Joins - Rarely does all the data you want to analyse exist in the same data extract so you may need to combine those different sets of data. This frequently happens through joins. Joins allow you to bolt on additional data fields on to your original data set, enriching it with additional information in the process. Joins can be quite complex but for this challenge we are keeping them simple. Again more information is available through the Hyperlink at the start of this paragraph.
This weeks challenge will allow you to practice both concepts.
The Prep School needs to understand how it's students are performing. The school needs to understand how many students are passing their classes so it can put extra teaching in place if needed.

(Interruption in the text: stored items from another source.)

First-principles data

a-SiO$_{2}$ slab with 4.1 surface OH per nm², reaction O-H* + Ru(cymene)(chd) → O-Ru(chd)(cymene·H)* (Ru(cymene)(chd) = (1,3-cyclohexadiene)(p-cymene)ruthenium) at a full inhibitor layer of (dimethylamino)trimethylsilane (bound by SiMe3(NMe2) + H* → SiC3H9* + C2H7N; 2.8 per nm²), 1.45 nm² cell, gas at 10 Pa by transition-state theory on HSE06-D3(BJ)//r2SCAN+rVV10 (remark: not checked against measurements; from a constrained structure, not a true saddle; includes a rearrangement of the surface; one patch of a glass that a learned potential made; the final products' energy is unknown; the slab has a lower form; with estimated vibrations) → log10(r$_{net}$ / s⁻¹) per site at 150 °C, competing reactions neglected -52.4, log10(r$_{net}$ / s⁻¹) per site at 250 °C, competing reactions neglected -42.9, log10(r$_{net}$ / s⁻¹) per site at 350 °C, competing reactions neglected -36.5
a-Al$_{2}$O$_{3}$ slab with 7.2 surface OH per nm², reaction [C6H5N]H* + AlMe3 → [C6H5N]AlMe2* + CH4 (AlMe3 = trimethylaluminium) at a full inhibitor layer of aniline (bound by aniline + OH* → C6H6N* + H2O; 4.5 per nm²), less one molecule per cell,, 1.11 nm² cell, gas at 10 Pa by transition-state theory on rev-vdW-DF2//r2SCAN+rVV10 (remark: not checked against measurements; one patch of a glass that a learned potential made; the slab has a lower form; with estimated vibrations) → log10(r$_{net}$ / s⁻¹) per site at 150 °C, competing reactions neglected -3.6, log10(r$_{net}$ / s⁻¹) per site at 250 °C, competing reactions neglected -3.4, log10(r$_{net}$ / s⁻¹) per site at 350 °C, competing reactions neglected -3.3
clean W(110), reaction Hf(OtBu)4 → C16H35HfO4* + H* (by C-H scission; Hf(OtBu)4 = tetrakis(tert-butoxo)hafnium) at a full inhibitor layer of bis(dimethylamino)dimethylsilane (bound by SiMe2(NMe2)2 → SiC4H12N* + C2H6N*; 1.3 per nm²), less one molecule per cell,, 1.48 nm² cell, gas at 10 Pa by transition-state theory on optB88-vdW//r2SCAN+rVV10 (remark: not checked against measurements; assumes that the H is carried off; crowded by its periodic images; with estimated vibrations) → log10(r$_{net}$ / s⁻¹) per site at 150 °C, competing reactions neglected -2.9, log10(r$_{net}$ / s⁻¹) per site at 250 °C, competing reactions neglected -3.8, log10(r$_{net}$ / s⁻¹) per site at 350 °C, competing reactions neglected -4.3
amorphous Si3N4 with 4.3 NH2 and 4.3 NH per nm², reaction N-[C2H6ClSi]* + Hf(NMe2)4 → N-Hf(NMe2)3* + [C2H6ClSi]NMe2 (Hf(NMe2)4 = tetrakis(dimethylamido)hafnium) at a full inhibitor layer of dichlorodimethylsilane (bound by SiMe2Cl2 + H* → SiC2H6Cl* + HCl; 2.6 per nm²), less one molecule per cell,, 1.16 nm² cell, gas at 10 Pa by transition-state theory on rev-vdW-DF2//r2SCAN+rVV10 (remark: not checked against measurements; a higher saddle may lie on the way; an unconfirmed saddle; its edge-sharing tetrahedra may be unusually reactive; one patch of a glass that a learned potential made; the slab has a lower form; with estimated vibrations) → log10(r$_{net}$ / s⁻¹) per site at 150 °C, competing reactions neglected -33.7, log10(r$_{net}$ / s⁻¹) per site at 250 °C, competing reactions neglected -28.5, log10(r$_{net}$ / s⁻¹) per site at 350 °C, competing reactions neglected -24.9
clean Ru(0001), reaction C4H7O* + H2O → butanal + OH* at a full inhibitor layer of butanal (bound by butanal → C4H7O* + ½ H2; 3.8 per nm²), 1.57 nm² cell, gas at 10 Pa by transition-state theory on optB88-vdW//r2SCAN+rVV10 (remark: r2SCAN+rVV10 missed its lab check on layers' densities and losses; includes a rearrangement of the surface; the loss may only thin the layer) → log10(r$_{net}$ / s⁻¹) per site at 150 °C, competing reactions neglected -1.5, log10(r$_{net}$ / s⁻¹) per site at 250 °C, competing reactions neglected -1.1, log10(r$_{net}$ / s⁻¹) per site at 350 °C, competing reactions neglected -0.9, log10(r$_{net}$ / s⁻¹) per site at 450 °C, competing reactions neglected -0.7
a-TiO$_{2}$ slab with 4.1 surface OH per nm², reaction Ru(cymene)(chd) → Ru(cymene)* + chd (Ru(cymene)(chd) = (1,3-cyclohexadiene)(p-cymene)ruthenium), 1.46 nm² cell, gas at 10 Pa by transition-state theory on optB88-vdW//r2SCAN+rVV10 (remark: r2SCAN+rVV10 missed its lab check on sticking probabilities; a higher saddle may lie on the way; a lower path may exist; a spin crossing wasn't calculated; one patch of a glass that a learned potential made; the saddle covers only part of the step; with estimated vibrations) → log10(r$_{net}$ / s⁻¹) per site at 150 °C, competing reactions neglected -10.6, log10(r$_{net}$ / s⁻¹) per site at 250 °C, competing reactions neglected -6.5, log10(r$_{net}$ / s⁻¹) per site at 350 °C, competing reactions neglected -5.4, log10(r$_{net}$ / s⁻¹) per site at 450 °C, competing reactions neglected -4.7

The school is wondering if Gender might be a driver for performance so we'll leave those details in the final data set but anonymise the rest of the data.
Input
Requirements
- Input both data sets
- Join the data sets together to give us the grades per student
- Remove the parental data fields, they aren't needed for the challenge this week
- Pivot the data to create one row of data per student and subject
- Rename the pivoted fields to Subject and Score
- Create an average score per student based on all of their grades
- Create a field that records whether the student passed each subject
- Pass mark is 75 and above in all subjects
- Aggregate the data per student to count how many subjects each student passed
- Round the average score per student to one decimal place
- Remove any unnecessary fields and output the data
Output
- Passed Subjects
- Student's Avg Score
- Student ID
- Gender